After All’s Well End’s Well 2009 家有囍事2009 (2009), this second revival of the Lunar New Year comedy series of the 1990s is also shot in China but with a much better integrated Mainland contingent – Pan Yueming 潘粤明, Yang Ying 杨颖 [Angelababy], Xiong Dailin 熊黛林 – alongside the Hong Kong comedians – Gu Tianle 古天乐 [Louis Koo], Wu Junru 吴君如 [Sandra Ng], Zheng Zhongji 郑中基 [Ronald Cheng], Huang Baiming 黄百鸣 [Raymond Wong] – the last four all back from the previous film. Reviving a very Hong Kong/Cantonese tradition and trying to make it appeal to Mainland/Mandarin audiences as well was always a huge gamble by actor/producer/director Huang, but the crossover potential of All’s Well End’s Well Too 2010 花田囍事2010 is significantly increased (and paid off at the box office) by making it a costume comedy, where the different acting styles are less apparent than in a modern setting. And with Huang’s own son, Huang Zihuan 黄子桓 [Edmond Wong] (Ip Man 叶问, 2008), now in charge of the script, the complexly-plotted movie actually has a much better dramatic structure than the 2009 one.

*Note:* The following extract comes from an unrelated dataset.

Surrogate-model predictions for materials that may not exist (not first-principles results)

ML-DD-RSH-CAM with spin-orbit coupling run on As2P2Te (space group P2_1/c) finished: predicted band-gap energy = 1.28 eV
Approximate values from a learned model.

With ML-r²SCAN, we obtain for Ni7SbAs2 (I4/mmm, No. 139) a compression modulus of 168 GPa. With ML-r2SCAN+U, we obtain for Ba2PuZn2CrO8 (P-1, No. 2) a compression modulus of 124 GPa.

Again, many of the biggest laughs come from Wu, as a local bigshot’s unmarried sister with a temper to match her 40-something years. Wu, unbelievably, was in the first of the original series, back in 1992, and is still one of Hong Kong’s most lively, characterful comediennes, recalling a bygone era of Hong Kong comedy stars – not least when she slides into a costume rap number with fellow veteran Huang. Current mugging king Zheng is relatively low-key here, and actually out-acted by Gu, who has a fine time being daft as the empress dowager’s petulant, martial arts-obsessed son with a silly crown. Of the Mainlanders, Pan holds his own against the Canto-gang and big-eyed Xiong is more than simply photogenic; but it’s co-model Yang (Hot Summer Days 全城热恋  热辣辣, 2010) who makes the biggest impression, suprisingly relaxed and game for a laugh as the stuttering, amnesiac princess who ends up in drag.

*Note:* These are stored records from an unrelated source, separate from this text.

Output of a DFT surrogate for materials that may not exist

IrSn2 on SiGe(001) | ML-DFT (r2SCAN) | specific interfacial energy: 0.74 J m-2
Cr3Ge on GaAs(110) | ML-DFT (r2SCAN) | specific interfacial energy: 1.79 J m-2
NbB on a ZnO(0001̄) substrate | ML-DFT (r2SCAN) | specific interfacial energy: -0.51 J m-2
NiAs on a GaP(100) substrate | ML-DFT (r2SCAN) | specific interfacial energy: 0.93 J m-2
RhGa on an InGaP₂(001) substrate | ML-DFT (r2SCAN) | specific interfacial energy: 0.85 J m-2
TaC on AlGaN2(000-1) | ML-DFT (r2SCAN) | specific interfacial energy: -0.28 J m-2
CaAu₅ on a Ga₂AsP(001) substrate | ML-DFT (r2SCAN) | specific interfacial energy: 0.24 J m-2
VIr₃ on an InGaAs₂(001) substrate | ML-DFT (r2SCAN) | specific interfacial energy: 1.26 J m-2
IrO₂ on a CdZnTe₂(110) substrate | ML-DFT (r2SCAN) | specific interfacial energy: -0.52 J m-2
Zr₃Ir on a Ga₂AsSb(001) substrate | ML-DFT (r2SCAN) | specific interfacial energy: -0.41 J m-2
MnSi on a c-BN(110) substrate | ML-DFT (r2SCAN) | specific interfacial energy: 4.47 J m-2
YCu₂ on a Si(100) substrate, with Zn segregation | ML-DFT (r2SCAN) | specific interfacial energy: -0.23 J m-2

Though it’s overall very talky, the production does break out of sitcom situations with some reasonably staged action sequences and even (in one of several deliberate anachronisms) a catwalk fashion show that gives Xiong her time in the sun. Smooth editing by Zhong Weizhao 钟炜钊 [Azrael Chung] helps the time slide by and Hengdian World Studio’s huge sets and the Hangzhou locations give the movie a sense of some size, especially in the second half. But what’s still missing from the film is the sense of real star power that Zhou Xingchi 周星驰 [Stephen Chow] and others brought to the original series.

CREDITS

Presented by Pegasus Motion Pictures (HK), Beijing Enlight Pictures (CN), Shenzhen Film Studio (CN). Produced by Pegasus Motion Pictures (HK), Pegasus Film & TV Culture (CN), Enlight Pictures (CN).

Script: Huang Zihuan [Edmond Wong]. Photography: Chen Guanghong [Joe Chan]. Editing: Zhong Weizhao [Azrael Chung]. Music: Mai Zhenhong [Brother Hung]. Production design: Yu Jia’an [Bruce Yu]. Art direction: Chen Jinhe [Raymond Chan]. Costume design: Guo Shumin [Petra Kwok]. Sound: Wang Qingsheng. Action: Yi Youxiong, Zhang Yaoxing.

Cast: Gu Tianle [Louis Koo] (Cang Hai, emperor), Wu Junru [Sandra Ng] (Wu Wenrou/Miss Sweetie), Zheng Zhongji [Ronald Cheng] (Mai Bingrong, general), Pan Yueming (Wu Shangjin), Xiong Dailin (Huang Ying/Nightingale, Huang Baiwan’s daughter), Yang Ying [Angelababy] (Wei Zhu/Pearl, princess), Huang Baiming [Raymond Wong] (Huang Baiwan/Million), Li Xiangqin (empress dowager), Xia Chunqiu (Xiaochunzi, eunuch), Lin Zicong (Lun Jin), Lin Xue [Lam Suet] (Wu Fada), Tian Ruini (emperor’s wife), Zhu Mimi (Su Mali), Liu Haolong (Chi Long/harbour man), Wang Li’na (Fei Yan/Flying Swallow).

Release: Hong Kong, 11 Feb 2010; China, 10 Feb 2010.